DAVIES: And at this point, you had shaved your head and started wearing boots and took on the skinhead look?

PICCIOLINI: I did. And I noticed a change in my environment very quickly. The bullies who had marginalized me prior now would cross the street when they saw me coming because they feared me, and then I would begin to recruit them. And I noticed a very stark change in how people treated me, and I mistook that as respect when in reality it was fear and really not wanting to be involved with what I was involved in.

 

.. DAVIES: You know, the music has a lot of energy and a lot of anger to it. I mean, I – you know, it’s – how much of a connection is there that – between this kind of – the emotion of that kind of music and the violence of the movement, do you think?

PICCIOLINI: I think it’s very connected. At least, it was during the ’80s and ’90s. Music was the vehicle for propaganda. It was the incitement to encourage people to commit acts of violence, and it was a social movement. People would come in for the very few concerts that were held every year from all over the country or all over the world. And it was a way to gather. And still today, I believe that music is a very powerful tool that the movement uses to inspire vulnerable young people into a very hateful social movement.

 

..  You went to Germany and toured there with the band with some groups there. And there’s a point where you give a really evocative description of the skinhead rally where you say, it begins with speeches, and there’s lots and lots of beer-drinking throughout and then, you know, frenzied, you know, music and then eventually, sooner or later, fights break out among different groups who are in attendance or because someone was jealous over a romantic approach to somebody’s girlfriend. It doesn’t exactly sound like people were trying to put together a strategy for change, right? Either winning elections, or armed revolt or much of anything other than coming together and having these moments with each other which often ended in violence.

 

.. PICCIOLINI: Well, I don’t think that that’s correct. I do think that there were a lot of concerted strategies in the ’80s and ’90s that we’re seeing take hold today. We recognized in the mid ’80s that our edginess, our look, even our language was turning away the average American white racist, people we wanted to recruit. So we decided then to grow our hair out, to stop getting tattoos that would identify us, to trade in our boots for suits and to go to college campuses and recruit there and enroll to get jobs in law enforcement, to go to the military and get training and to even run for office.

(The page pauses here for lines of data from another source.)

Calculated properties

When a Cl-on-C substitution in 4H-carborundum in No. 186 (4H polytype, charge 0, spin 1/2, on the hexagonal site of C, about Cs symmetry, nucleus: C with 4 Si at 1.88 to 1.89 Å, 4.38 Å from the atom with the most spin, mean of 2 alike) is calculated with PBEsol on HSE06 geometries, the A_iso(¹³C) is 20.9 MHz, the dipolar part of the ¹³C hyperfine interaction, (A∥ − A_iso)/2 is 1.49 MHz and the atomic spin population (Voronoi partitioning) is 0.016 electrons.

CaNb2O6 in C2/m, (001) surface, ending in half a plane of Ca over O by r2SCAN → outward relaxation of surface Ca atoms relative to the slab center -0.47 angstrom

Calculated properties

| crystal | space group | case | functional | remark | result |
|---|---|---|---|---|---|
| La2PdAg2Bi4 | Cmcm | - | r2SCAN+rVV10 | - | net magnetic moment μ 0.00 μB per atom |
| LiSrCuO2 | C2/c | - | r2SCAN | - | computed min. direct gap 2.71 eV |
| LaAlGeS5 | P21/c | - | r2SCAN+rVV10 | - | density 3.48 g/cm^3; E_coh per atom 4.74 eV/atom |
| SrCeMnCrO6 | P2_1 | - | r2SCAN+U | - | maximum local magnetic moment 3.25 Bohr magnetons; Js 0.00 T; energy change from FM to the most stable non-FM ordering -5 meV per magnetic atom |
| InVO4 | I4_1/a | - | HSE06 | - | computed band gap 3.15 eV |
| Y6Co3Ni | Pmn21 | - | r2SCAN | - | heat of formation -0.09 eV/atom |
| PbSn3Se4 (110) surface | Pm-3m | - | r2SCAN+rVV10 | - | surface energy 0.36 J m-2 |
| Hf5C2 | Cm | - | r2SCAN | - | density 12.72 g/cm^3; E_hull (compound itself excluded from the hull) 10 meV atom⁻¹; DOS(EF) 0.38 per eV per atom |
| VMo2C2 | R-3m | - | PBEsol | - | net magnetic moment μ 0.00 μB per atom |
| TlZn2AuO4 | R-3m | - | r2SCAN | - | heat of formation -1.06 eV/atom |
| Fe5Si3 (100) surface | I4/mcm | - | r2SCAN | - | surface energy 2.24 J m-2 |
| LaRuF7 | P2/c | - | r2SCAN+rVV10 | the magnetic order is undecided | maximum local magnetic moment 1.14 Bohr magnetons; Js 0.00 T; energy change from FM to the most stable non-FM ordering -1 meV per magnetic atom |
| TbH3 | Pmma | - | r2SCAN | - | heat of formation -0.66 eV/atom |
| V2C | P-3m1 | - | r2SCAN | - | bulk modulus 237 GPa |
| TaMn7Ni8As8 | R3m | - | r2SCAN | - | net magnetic moment μ 1.25 μB per atom |
| La3Hf4N3 | P2_1/m | - | r2SCAN | - | density 9.95 g/cm^3; E_hull (compound itself excluded from the hull) 54 meV atom⁻¹; E_coh per atom 6.29 eV/atom; DOS(EF) 0.52 per eV per atom |
| YCu4Au | F-43m | - | the RPA on the volume (on r2SCAN's orbitals) | - | volume in the random-phase approximation 14.81 Å3/atom |
| SrCaAgF5 | R-3m | - | r2SCAN | - | density 4.49 g/cm^3; E_hull (compound itself excluded from the hull) 44 meV atom⁻¹; E_coh per atom 4.82 eV/atom |
| NbOBr2F | Imm2 | - | HSE06 | - | computed min. direct gap 2.40 eV |
| Co7Al | P-6m2 | - | r2SCAN | - | heat of formation -0.04 eV/atom |
| Sn3Sb4 (111) surface | P-43m | - | r2SCAN+rVV10 | perhaps lowered by a distortion | surface energy 0.60 J m-2 |
| Sr2Ga2Te5 | R-3m | - | r2SCAN | - | cell volume per atom 35.9 Å3/atom |
| VAg2As2 | P-4m2 | - | r2SCAN+rVV10 | the magnetic order is undecided | maximum local magnetic moment 1.40 Bohr magnetons; Js 0.12 T; magnitude of the spin polarization at the Fermi level 90 %; energy change from FM to the most stable non-FM ordering 4 meV per magnetic atom |
| ordered FrSr0.75Ca0.25Bi (101) surface | Pm | - | r2SCAN+rVV10 | may be polar | surface energy 0.45 J m-2 |
| Na2ZnSn | Cmcm | start: HSE06 | G0W0@HSE06 with spin-orbit coupling | - | classification margin from one-shot GW 0.33 eV; E_inv (G0W0, negative for inverted bands) 0.33 eV; lasting inversion energy from one-shot GW 0.33 eV |
| defect chalcopyrite ZnIn2Te4 | - | - | r2SCAN+rVV10 | - | cell volume per atom 33.4 Å3/atom |
| CaY2TiO6 | Cmcm | - | r2SCAN | - | density 4.56 g/cm^3; E_coh per atom 6.72 eV/atom |
| Mn4Rh3Pt | I4/mmm | - | r2SCAN | - | bulk modulus 162 GPa |
| In23C40F37 | P1 | - | r2SCAN+rVV10 | - | bulk modulus 64 GPa |
| LiNi3Fe3O8 | R-3m | - | r2SCAN | - | heat of formation -1.41 eV/atom |
| La2Sn2O5 | Pnma | - | r2SCAN+rVV10 | - | density 6.37 g/cm^3; E_hull (compound itself excluded from the hull) 52 meV atom⁻¹; E_coh per atom 6.04 eV/atom |
| LaMnCuGe2 | I-4m2 | - | r2SCAN | - | heat of formation -0.61 eV/atom |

And here we are 30 years later and we’re using terms like white nationalist and alt-right, terms that they came up with, by the way, that they sat around and said, how can we identify ourselves to make us seem less hateful? Back in my day when I was involved, we used terms like white separatists or white pride. But it certainly was neither one of those. It was white supremacy and – as is white nationalism or the alt-right today.

 

.. we ran businesses. We ran record labels. We ran record stores. We ran magazines that were glossy. We made videos before the Internet. I mean, it was for all intent and purpose a global movement that was highly organized but lacked a, you know, a very charismatic central figure.

 

.. Well, aside from just the indiscriminate violence that, you know, the acts that we committed on almost a daily basis against anybody – it didn’t really matter, there really wasn’t a reason – there were also times where we were involved in, you know, in planning armored car robberies, where we talked about that. There was a point in 1991 where I was approached by somebody representing Muammar Gaddafi, from Libya, who wanted to bring me to Tripoli to meet with him and accept some money to fund a revolution against the Jews in the United States.

And that’s something that’s always scared me because that set a precedent that I think that we will see more of in the future where we start to see some of these Islamist terror groups start to partner with these far-right groups.

And while that may sound crazy because they hate each other, unfortunately, their enemy, their number-one enemy is what they would consider the Jew. So I think it’s only a matter of time before we start to see these organizations begin to work with each other and start to spread their terror more globally.